You are viewing a plain text version of this content. The canonical link for it is here.

Posted to user@avro.apache.org by Eelco Hillenius <ee...@gmail.com> on 2009/08/26 00:52:15 UTC

user experience

Hi,

I'd like to share some results I'm having with using Avro. Just fyi :-)

We are using Avro to log 'audit events'. Audit events are basically
simple Java objects with a few properties that describe the audit
event. An example is class SiteNodeDeletedEvent with properties
timeStamp, userId and siteNodeId. Most event classes have between 3 to
8 properties. What I like about doing audit logging like this rather
than just logging string messages, is that it forces us to use data
structures which will be easier to analyze later, and that it will be
much easier to go through our code to find what kind of audit events
we have (all events must extend the AuditEvent base class). We
basically just use Avro to serialize these objects to rolling log
files locally, which are put into HDFS by a daemon separately. We use
Avro's reflection API so that we don't have to deal with code
generation and keep our development model as simple as we can.

Currently we write only eight different events to a database, and this
so far has resulted in a bit over 12 million records. However, I hope
to ramp up what we log, so expect we will soon have trillions of
records. I'd much rather buy more disk space than having to worry
about scaling our database, and I think audit logging is kind of a
natural case for HDFS/ MR, but while I'm at it, why not just making
the logging itself efficient, which is where Avro comes into play.

I wrote a little framework for logging these events, and tested that
with our current records. In that test, I roll over each file after a
million records, so I end up with 13 files (last file only a quarter
million), totaling 121 MB unpacked/ 36 MB gzipped (that framework
typically gzips right after rolling over). So that's 10 MB unpacked/ 3
MB packed per million records. It writes those files, including
reading the records from a local MySQL database and instantiating the
event objects in 4.5 minutes on my MBP. Reading in and instantiating
those events from the log files again costs 1.3 minutes.
.....
• **AIM OF THE TASK**:
Using the message about logging audit events with Avro, please answer these short questions.
1. Which base class must all events extend?
2. How many different events are currently written to a database?
3. How long does it take to read in and instantiate the events from the log files again?
.....
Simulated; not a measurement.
{"formula": "CaIrZn3", "space_group": "P4/nmm", "property": "dilute substitutional solute", "of": {"solute": "Mn"}, "method": {"name": "r²SCAN supercell, relaxed in a fixed cell and corrected for its strain", "program": "dft", "known_error": "In pure non-magnetic metals, plain r²SCAN missed 22 measured heats of solution by 0.13 eV on average and up to 0.5, 32 changes of volume by 0.6 Å³ and up to 3.8, with transition metals' the worst, and 18 bindings with a vacancy by 0.07 eV and up to 0.2, and all three heats at saturation were 0.3 to 0.7 eV too high; no compound was checked."}, "notes": ["One atom of Mn took the place of one of Zn or Ir or Ca in a supercell of 60 atoms that repeats every 10.1 Å, and the atoms were relaxed in the fixed cell. Each of four unlike sites was calculated.", "An element's sites are numbered in the order in which the structure lists them.", "The values leave out spin–orbit coupling."], "caution": "Some of these results are doubtful; see the notes after them.", "structure": {"origin_choice": 2, "cell": {"a": 6.128, "c": 5.12}, "sites": [["Ca", "2a", 0.75, 0.25, 0], ["Ir", "2c", 0.25, 0.25, 0.2792], ["Zn", "2c", 0.25, 0.25, 0.804], ["Zn", "4e", 0, 0, 0.5]], "relaxed_in": "r²SCAN", "starting_structure": "a calculated one from the Open Quantum Materials Database"}, "values": {"replaces": "Zn", "site": ["Zn", "4e", 0, 0, 0.5], "heat_of_solution_from_its_element_eV": 0.37, "chemical_potential_of_the_replaced_atom_for_that_heat_from_its_element_eV": -0.19, "heat_of_solution_at_saturation_eV": 0.58, "change_of_volume_Å3_per_solute_atom": 1.3, "solute_moment_μB": 4.0}, "ground_state": {"method": "r²SCAN", "program": "dft", "energy_above_hull_meV_per_atom": 40, "magnetic_order": "none"}, "notes_on_the_results": {"notes": ["Its heat of solution on Zn2 is 0.37 eV, counted from antiferromagnetic δ-Mn (space group Im-3m, lower in r²SCAN than its usual form). By these energies the host lies above a mixture of other phases, and so can't grow in equilibrium. The conditions that those would set stand in for its growth, with a chemical potential, counted from the element at 0 K, of −0.19 eV for Zn. The heat would be 0.46 eV on Zn1, 0.78 eV on Ir and 1.53 eV on Ca. At saturation the heat on Zn2 is 0.58 eV, with chemical potentials, counted from the elements at 0 K, of −0.21 eV for Mn and −0.19 eV for Zn, in equilibrium with solid CaZn₅ from the Materials Project, solid CaIrZn₂ (structure by analogy), solid Ca₂Ir₃Zn₁₄ from our own calculations and solid Mn₃Ir (structure by analogy). That heat depends on how stable solid CaIrZn₂, solid Ca₂Ir₃Zn₁₄ and solid Mn₃Ir really are, for which only a predicted structure was used. The higher the heat at saturation, the less dissolves. The host lies 40 meV per atom above its competing phases of other formulas, and is taken as level with them for the chemical potentials, which is a convention: setting them by the host and some of those phases could move a heat by many times that much.", "With the Mn on Zn2, relaxing moves the nearest atoms: 2 Ir by 0.05 Å outwards; 2 Zn by 0.02 Å outwards. The Mn stays on the site, and as nearest neighbours has 2 Ir at 2.49 Å and 2 Zn at 2.68 Å. By the cell's stress and the host's bulk modulus, each atom of Mn would swell the crystal by 1.3 Å³, or 7% of a mean atom's volume. The Mn has a moment of 3.99 μB. A real solute's may fluctuate or be screened, which this calculation can't show, and its size and heat depend on it. The cell has a net moment of 4.58 μB, along the solute's.", "On Zn1 the Mn would change the volume by +1.9 Å³, has a moment of 3.88 μB, and has 2 Ir at 2.45 to 2.74 Å and 4 Zn at 2.67 Å. On Ir it would change the volume by +1.2 Å³, has a moment of 3.78 μB, and has 6 Zn at 2.49 to 2.74 Å. On Ca it would change the volume by −5.4 Å³, ends 0.75 Å off the site, has a moment of 4.41 μB, and has 8 Zn at 2.80 to 3.35 Å and 2 Ir at 2.85 Å.", "No site between the atoms was calculated. Each cell was relaxed again after the Mn had been pushed 0.3 Å off its place, so that no symmetry could hold it. That lowered the cell's energy by 0.03 eV for the lone Mn on Ca, and the results above are for that form. A lower form may still have been missed. Zero-point motion and the entropy of vibrations are left out."]}, "run_times": {"this_property": ["Choice of a supercell: 2 s on 16 vCPUs (AMD EPYC).", "r²SCAN single point, 3 runs (10 atoms, 864 k-points): 76 s to 2.3 min each on 4 vCPUs (Intel Xeon), summing to 5.4 min.", "r²SCAN single point, 10 runs (60 atoms, spin-polarised): from 34 s (16 k-points) to 14 min (144 k-points) on 16 vCPUs, summing to 52 min.", "r²SCAN relaxation in a fixed cell, 17 runs (60 atoms, 16 k-points): from 26 s (4 steps) to 5.5 min (spin-polarised, 5 steps) on 16 vCPUs, summing to 39 min.", "Together these used 25 vCPU-hours.", "Its runs, timed or not, include those on the perfect crystal, but not any shared ones behind its elements' energies and its competing phases."]}}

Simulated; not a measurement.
{"formula": "K2ZrSi3O9", "space_group": "P6_3/m", "property": "point defect", "of": {"defect": "Zr on K's site"}, "method": {"name": "r²SCAN supercell at one k-point, searched from several starting structures in PBEsol, corrected for its size, and set against HSE06's band edges", "program": "VASP 6.6.1, with our DFT code for the band edges and the permittivity, and pydefect 0.10.1 for the correction"}, "notes": ["Charges from +3 to −3 were calculated, in a supercell of 90 atoms whose images lie 10.2 Å apart. There, at one mean-value k-point, away from Γ, VASP relaxed 33 defect structures with PBEsol, and then, with r²SCAN, the best at each charge that the defect held. A relaxation stops, often at its first step in the second functional, once it is predicted to gain under 4 meV more in the first or 8 meV in the second, and that gain is counted. One that runs out of steps may have up to 50 meV left. The size correction (after Kumagai and Oba) uses a static permittivity of 8.8 to 9.4 by axis.", "Each charge's spin was chosen at a k-point that splits degenerate levels, and in PBEsol unless another came close there, so a higher one may be the true one. Only the nearest neighbours are listed, so longer bonds may be left out.", "The remaining notes are on the crystal's structure and ground state.", "The gap in r²SCAN is typically 20 to 30% too narrow, by our tests."], "caution": "Some of these results are doubtful; see the notes after them.", "values": {"stable_charges": null, "transition_levels": null, "formation_energy_with_fermi_level_at_valence_band_top_eV": null, "formation_energy_with_fermi_level_in_mid_gap_eV": null}, "structure": {"cell": {"a": 6.927, "c": 10.242}, "sites": [["K", "4f", "1/3", "2/3", 0.0547], ["Zr", "2b", 0, 0, 0], ["Si", "6h", 0.3859, 0.1241, 0.25], ["O", "6h", 0.4841, 0.3949, 0.25], ["O", "12i", 0.0161, 0.7611, 0.6167]], "relaxed_in": "r²SCAN", "starting_structure": "a measured one from the Crystallography Open Database"}, "ground_state": {"method": "r²SCAN", "program": "our DFT code", "energy_above_hull_meV_per_atom": 0, "magnetic_order": "none"}, "notes_on_the_results": {"notes": ["The band edges are HSE06's, by our DFT code, 6.7 eV apart. Aligned by the mean electrostatic potential, HSE06's valence-band top lies 0.81 eV below r²SCAN's, and its conduction-band bottom 0.24 eV above r²SCAN's, whose gap is 5.63 eV with the supercell's settings. Unless it is said below, a deep level stays put while those edges move, so its depth changes by that edge's shift.", "The defect's levels aren't settled, since at a charge of −3 the whole cell rearranged. Started from the same rearrangement, the perfect supercell gains nothing that matters in PBEsol, so the rearrangement is the defect's own, and reaches too far for this cell.", "The study goes on without counting those runs of the defect, so none of the numbers below is settled. As the Fermi level rises through the gap, the defect's charge goes from +3 to +2, then +1, then 0, then −1, then −2. (+3/+2) lies 3.21 eV above the valence-band top and 3.47 eV below the conduction-band bottom. (+2/+1) lies 4.52 eV above the valence-band top and 2.16 eV below the conduction-band bottom. (+1/0) lies 5.35 eV above the valence-band top and 1.33 eV below the conduction-band bottom. (0/−1) lies 5.44 eV above the valence-band top and 1.24 eV below the conduction-band bottom. (−1/−2) lies 6.06 eV above the valence-band top and 0.62 eV below the conduction-band bottom.", "At a charge of +3, it has 6 O at 2.19 to 2.25 Å, where K had 9 O at 2.81 to 3.26 Å (of which 3 O are now 3.93 Å away), and lies 0.3 Å off the site, and 6 O atoms have moved 0.8 Å towards the defect's site. At a charge of +2, with one unpaired electron and 95% of the atoms' spin on one Zr, it has 6 O at 2.28 to 2.43 Å, where K had 9 O at 2.81 to 3.26 Å (of which 3 O are now 3.88 Å away), and lies 0.4 Å off the site. At a charge of +1, with two unpaired electrons and 94% of the atoms' spin on one Zr, it has 6 O at 2.36 to 2.64 Å, where K had 9 O at 2.81 to 3.26 Å (of which 3 O are now 3.76 to 3.90 Å away), and lies 0.3 Å off the site. At a charge of 0, with one unpaired electron and 80% of the atoms' spin on one Zr, it has 4 O at 2.02 to 2.31 Å, where K had 9 O at 2.81 to 3.26 Å (of which 5 O are now 3.73 to 4.52 Å away), and lies 1.7 Å off the site, and 2 O atoms have moved 0.8 to 0.9 Å off their sites. At a charge of −1, it has 4 O at 2.03 to 2.44 Å, where K had 9 O at 2.81 to 3.26 Å (of which 5 O are now 3.82 to 4.64 Å away), and lies 1.8 Å off the site, and 2 O atoms have moved 0.9 to 1.0 Å off their sites.", "Formation energy, not settled: 2.12 eV with the Fermi level in mid-gap (−7.76 eV at the valence-band top and 3.46 eV at the conduction-band bottom), under the conditions of growth that favour the defect most, with chemical potentials, counted from the elements at 0 K, of −1.95 eV for Zr and −1.08 eV for K, in equilibrium with solid K₂ZrSi₂O₇ from the Materials Project, solid ZrSi₂ from the Materials Project and solid ZrSiO₄ from the Materials Project. Under the conditions that favour it least, it costs 6.49 eV more. Where the energy is below zero, the defect would form until it had moved the Fermi level.", "At a charge of +3 the defect can capture an electron from the conduction-band bottom, which frees 3.47 eV. Its luminescence isn't settled, since its levels aren't, so these numbers are only for information. The atoms then move, by 3.3 amu^½ Å in mass-weighted distance, and give 1.45 eV to phonons, so the emission peaks at 2.03 eV. Of that relaxation, 0.37 eV is the correction for the cell's size, mostly for the ions' polarisation beyond it. The motion and its forces are only those within the cell. By the forces that set off that motion, the phonons' mean energy is 63 meV, and so the Huang–Rhys factor is 23. That makes the band 0.71 eV wide at half its height in the cold, and 0.78 eV at 300 K. The two states' parabolas cross 0.71 eV up, which is the classical barrier to capture without light. Any error in HSE06's gap passes into these energies.", "At a charge of −3 at least one starting structure didn't settle, or rearranged the whole cell, and is left out. Where Zr has a partly filled d or f shell, its levels are less sure, since r²SCAN misplaces such a shell.", "These further numbers aren't settled. Another state at a charge of −3 isn't counted, since the whole cell rearranged. If it is counted, then by r²SCAN's own states, at +3, +2, +1, 0, −1, −2 and −3, the uncounted state at a charge of −3 misses being stable by 0.50 eV."], "on_the_method": {"known_error": "This sort of defect wasn't checked systematically, but donors' levels deeper than 0.1 eV were 0.4 eV from measured ones on average, and anion vacancies' 0.6 eV; formation energies were 0.5 eV off for Schottky and Frenkel pairs, nearly all in halides, and a like calculation of neutral oxygen vacancies was 0.8 eV off."}}, "run_times": {"this_property": ["Our DFT code, r²SCAN single point (30 atoms, 48 k-points): 14 s on 4 vCPUs (Intel Xeon 6975P-C).", "Our DFT code, HSE06 single point with band energies (30 atoms, 18 k-points, bands at 1 k-point): 97 s on 16 vCPUs (Intel Xeon).", "Our DFT code, r²SCAN single point with band energies (30 atoms, 75 k-points, bands at 4 k-points): 9 s on 16 vCPUs (Intel Xeon).", "Our DFT code, r²SCAN DFPT Γ-point phonons, permittivity and Born charges with their ground state (30 atoms, 48 k-points, further k-points of its own for the field's response): 2.6 min on 16 vCPUs (Intel Xeon).", "pydefect, finite-size charge corrections, 40 runs: 1 to 3 s each on 4 vCPUs, summing to 99 s.", "Its runs, timed or not, include those on the perfect crystal, and any on an element, but not those behind its hull of competing phases."]}}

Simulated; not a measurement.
{"material": "amorphous Al₄₉Y₂₉Hf₂₂ oxide", "nominal_atomic_percent": {"Al": 18.77, "Hf": 8.43, "O": 61.69, "Y": 11.11}, "how_its_cells_were_made": "The learned potential PET-MAD-S 1.6 cooled 6 melts of about 100 atoms (starting temperature 4300 to 4400 K) at 94 to 98 K/ps, with its pressure corrected to DFT's, to 45% of their starting temperature, and then to 300 K in a few ps. VASP, in r²SCAN+rVV10 without spin, then relaxed each glass's atoms and volume at 0 K. Springs kept the hot anions from pairing. So fast a quench leaves more disorder than a real glass has, and the composition may really crystallise or unmix.", "cell": "Number 6 of 6. One cell's values scatter about the glass's.", "atoms_in_the_cell": {"Al": 19, "Hf": 9, "O": 63, "Y": 11}, "structure": {"method": "A learned potential's quench, last relaxed in r²SCAN+rVV10 by our DFT code.", "cubic_cell_side_angstrom": 10.812, "positions_angstrom": {"Al": [[2.84, 9.85, 5.88], [5.57, 10.23, 5.89], [3.33, 4.08, 8.24], [7.22, 1.87, 1.57], [7.92, 5.2, 6.97], [3.81, 3.69, 5.0], [7.89, 0.4, 7.57], [1.06, 2.49, 9.53], [7.86, 4.54, 1.13], [1.92, 1.93, 6.49], [2.42, 1.26, 3.4], [7.89, 3.36, 4.07], [3.97, 8.24, 3.58], [2.7, 5.87, 2.95], [10.57, 6.23, 1.9], [5.05, 0.09, 2.7], [1.02, 0.22, 0.37], [6.37, 10.79, 10.49], [0.1, 8.17, 10.35]], "Hf": [[6.04, 2.67, 7.19], [9.04, 2.51, 9.95], [2.23, 5.25, 0.03], [2.68, 7.45, 8.27], [5.55, 5.03, 2.62], [3.55, 0.44, 8.64], [9.01, 7.36, 4.35], [9.57, 2.65, 6.7], [10.34, 1.84, 2.37]], "O": [[10.49, 1.36, 0.29], [7.75, 3.51, 5.83], [1.26, 5.28, 2.09], [4.9, 6.71, 3.63], [1.39, 0.47, 2.05], [7.77, 6.35, 5.62], [6.61, 10.6, 8.73], [3.29, 6.97, 10.38], [4.28, 9.36, 2.29], [9.78, 0.08, 3.01], [10.73, 3.86, 10.04], [5.32, 3.82, 4.18], [8.79, 2.93, 1.36], [7.93, 4.27, 10.11], [2.07, 8.41, 6.58], [6.44, 4.54, 7.69], [1.22, 2.6, 3.11], [2.15, 5.4, 8.59], [10.15, 5.86, 3.73], [2.34, 2.58, 8.12], [10.45, 1.95, 8.46], [6.12, 3.32, 1.27], [2.38, 7.6, 3.13], [5.81, 10.59, 4.2], [7.66, 8.44, 3.41], [4.63, 6.88, 7.84], [10.01, 7.89, 2.33], [3.33, 9.27, 8.98], [4.89, 2.04, 8.66], [9.06, 9.97, 8.15], [6.32, 0.29, 1.53], [4.22, 4.36, 9.76], [7.94, 2.15, 8.13], [2.95, 2.14, 5.03], [6.62, 0.87, 6.32], [6.36, 8.87, 10.7], [6.51, 5.99, 0.94], [0.54, 6.55, 0.11], [1.9, 0.81, 9.83], [3.92, 1.43, 2.46], [7.8, 6.49, 8.35], [4.19, 3.83, 6.71], [4.14, 10.78, 6.75], [9.18, 0.71, 6.15], [0.62, 8.06, 8.69], [10.1, 8.8, 5.11], [9.11, 5.78, 1.05], [2.24, 10.45, 4.31], [3.72, 5.09, 1.67], [0.95, 9.31, 0.53], [0.63, 2.99, 6.1], [9.15, 8.06, 10.29], [2.74, 4.97, 4.46], [7.61, 1.27, 10.68], [6.7, 8.96, 6.45], [7.55, 4.73, 2.99], [4.54, 0.27, 10.49], [7.46, 1.81, 3.34], [2.22, 3.21, 10.79], [4.27, 8.79, 5.22], [1.72, 0.24, 6.92], [9.64, 2.98, 4.07], [9.5, 4.6, 7.45]], "Y": [[7.56, 8.61, 8.69], [9.66, 5.68, 9.5], [4.1, 8.84, 0.18], [0.71, 9.36, 3.0], [0.05, 9.59, 7.05], [4.23, 2.48, 0.37], [7.89, 7.8, 1.28], [0.61, 4.25, 4.33], [5.93, 5.64, 9.51], [8.04, 10.7, 4.35], [5.66, 7.12, 5.92]]}}, "density": {"method": "The volume that VASP's r²SCAN+rVV10 gave after the learned potential's quench.", "known_error": "It was 4% from the measured density (root mean square) in 45 oxide glasses and dense films.", "g_per_cm3": 5.39}, "thermal_conductivity": {"method": "Calculated by the harmonic theory of Allen and Feldman, in r²SCAN+rVV10 without spin, by our plane-wave PAW DFT code. That relaxed the cell's atoms again at its volume, to 0.003 eV/Å, and found its force constants by perturbation theory, at 500 eV and Γ. They were interpolated to 4×4×4 wavevectors, with the long-ranged forces of the Born charges. A mode's diffusivity sums its couplings to the others by the heat flux, and we gave that sum's delta function a Gaussian's standard deviation of 1.2 meV, which is four spacings of the lower half of the modes. The modes have Bose–Einstein statistics, and the structure is frozen at every temperature. Anharmonicity, the long free paths of sound waves, any electrons' heat and a film's interfaces are left out.", "known_error": "It usually reads low, and it failed its check on films. For about 55 bulk oxide glasses at room temperature, it gave a median 0.8 of the measured value, and 0.65 to 1.1 for eight in ten. About a quarter of those were measured as diffusivities, which we multiplied by our own heat capacities. For 19 oxide and nitride films the median was 0.8 too, but that range was 0.5 to 1.6, and it predicted the changes between one laboratory's films no better than assuming none. In–Zn and In–Ga–Zn oxides read 0.45 to 0.75, and no oxide of Hf or Zr could be checked. Other temperatures are nearly unchecked, and the cold values can be much lower still, as Si₃N₄'s was at 100 K.", "at_300_k_w_per_m_k": 0.876, "along_x_y_and_z_at_300_k_w_per_m_k": [0.838, 0.895, 0.897], "by_temperature_w_per_m_k": {"100 K": 0.391, "150 K": 0.568, "200 K": 0.703, "250 K": 0.803, "300 K": 0.876, "400 K": 0.97, "500 K": 1.02, "600 K": 1.06}}, "dielectric_response": {"method": "Perturbation theory in r²SCAN+rVV10 by our DFT code, on a shifted 2×2×2 mesh, with the ions' part from the harmonic modes at Γ. One soft mode can dominate that part in a cell.", "known_error": "These weren't themselves checked against measurements. In 356 oxide cells both constants were a median 2% above those of a method in VASP, whose static constant erred by about 25% against measured oxides. That one was 1.6 to 1.8 times too high for five of nine films with much La or Zr, and only 0.4 to 0.6 of the four highest measured constants, those of Nb₂O₅, SrTa₂O₆, LaLuO₃ and a bismuth borate.", "electronic_dielectric_constant": 3.47, "static_dielectric_constant": 13.7, "mean_born_charges_e": {"Al": 2.8, "Hf": 4.63, "O": -2.15, "Y": 3.7}}, "run_times": ["r²SCAN+rVV10 relaxation, perturbation theory with a field and Allen–Feldman sums in our DFT code (102 atoms): 601 s on 16 vCPUs (AMD EPYC)."]}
.....
• **SOLUTION BELOW**:
1. The AuditEvent base class.
2. Eight.
3. 1.3 minutes.